Can anyone tell me why early childhood (and I mean all the way through 2nd grade) students should even have to worry about "homework" beyond play and exploration of their world?

Read this: Homework for Preschoolers?

Think About the Message This Sends to The Child: You've Been Kicked Out of Preschool

Have you ever been witness to a child in your class or center being kicked out? What was the reason?

I'm a firm believer that its a lack of teacher support and education that leads to preschool expulsion--its never the child's fault. Never. Read this: Kicked Out of Preschool?

The number of preschool expulsions and corporal punishment usage is a PLEA to our governments to increase professional development/education training for teachers AND create a efficient model of quality control that ensures quality in EC programs.

Friday, July 11, 2008

Where's Waldorf in EC?

During my graduate work, a woman in my class introduced the ideas of Waldorf education to me. She had mentioned that she was interested in teaching in a Waldorf school and that she really felt passionate about their curriculum.

My reaction? What in the world is Waldorf?

However, after some investigation throughout the years I learned quite a bit about the curriculum. While I stress I have never taught in a Waldorf classroom, I must say there is quite a bit to like about the curriculum in terms of its commitment to individualized lesson planning, integration of nature throughout, and rejection of high-stakes testing, negative discipline and ignoring of a child's interests and feelings.

You might be saying to yourself---"yeah, but that's not going to work where I teach." I agree, public schools (where I worked an Integrated EC classroom), child care preschools, and other early childhood programs might not be able or ready to take on such an intense of a program like the one Waldorf education provides.

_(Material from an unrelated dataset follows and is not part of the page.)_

HSE06 run on amorphous In-Ga-Zn oxide (In:Ga:Zn = 4:1:1), O vacancy (charge +1; the missing O was bonded to 3 In; nearest metals In at 1.8 Å, In at 2.3 Å, In at 2.7 Å, In at 3.8 Å and In at 3.9 Å) (remark: not checked against measurements; a learned potential made the glass; it may ionize in a larger cell) finished: ΔE vs. the mean of the q+1 and q−1 charge states (state q never stable if ΔE > 0) = 0.73 eV
r2SCAN+rVV10//rev-vdW-DF2 run on CHCC/Ru(10-15) adsorption system (remark: the same calculation in rev-vdW-DF2 missed its lab check) finished: E_f (vs. CH4(g), H2(g)) = 3.22 eV
PBE0-D3(BJ)//ωB97X-D3(BJ) run on the gas-phase dissociative electron attachment e⁻ + CH2(SiH3)2 → CH2SiH3 + SiH3⁻, parent molecule: 1,3-disilapropane (remark: not checked against measurements) finished: thermochemical threshold E_th(0 K) = 2.28 eV
ωB97M-V//ωB97X-D3(BJ) run on reaction ZrHF3⁺(g) → ZrHF2⁺(g) + F(g) (remark: not checked against measurements) finished: D(0 K) = 3.72 eV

HOWEVER--We can take pieces from this model to improve what is there already!

Here's just a few things I took from the Waldorf curriculum:
  • cooking activities that I planned based on some of the children's interests/ideas from conversations in the classroom (and yes, they did actually cook and cut vegetables)
  • domestic tasks related to the upkeep of the classroom and classroom pets (yes, I had pets), including washing the dishes after we cooked
  • art activities that children can imitate (weaving, "sewing" (we used plastic needles and yarn through plastic/nylon netting), painting with tempura, fingerpaints, watercolors, mud and water, etc.)
  • gardening (we planted fall mums outside and pumpkins/squash the first week of class and by the first week of october had a great patch), we also did flowers in the spring
  • meditating on seasons instead of holidays--I know this is an adjustment for some teachers and some parents, but I'm passionate about this topic.

**By the way, this doesn't mean you tell children "shhh" if they mention they sat on Santa's lap over the weekend (we talked about holidays when the children mentioned them all the time). does mean instead of making cut and paste Christmas trees, we made evergreen smelly jars and hot cocoa with peppermint sticks.

Does anyone else know anything about Waldorf education they might want to share? Any ideas on how to incorporate some of the ideas from Waldorf classrooms into a public school or child care EC classroom?

Monday, March 10, 2008

New Math Connections neighborhood at DCM

The new Math Connections neighborhood has arrived at DCM!

With many wonderful interactive, hands-on opportunities to explore math, the DCM Math Connections neighborhood is the perfect way to nurture children's emerging and early math skills. Exhibits feature activities related to patterning, sorting/classification, shapes/colors, early addition/subtraction, fractions, symmetry, size, counting and one-on-one correspondence and more....

The DuPage Children's Museum website is:

Yay for Play!

The following is a great piece recently aired by NPR regarding the importance of play and how the past couple decades' focus on technology and other "busy work" has lessened the focus on pretend play and outdoor play.

What a great article. I am very pleased to see who was involved in the discussion.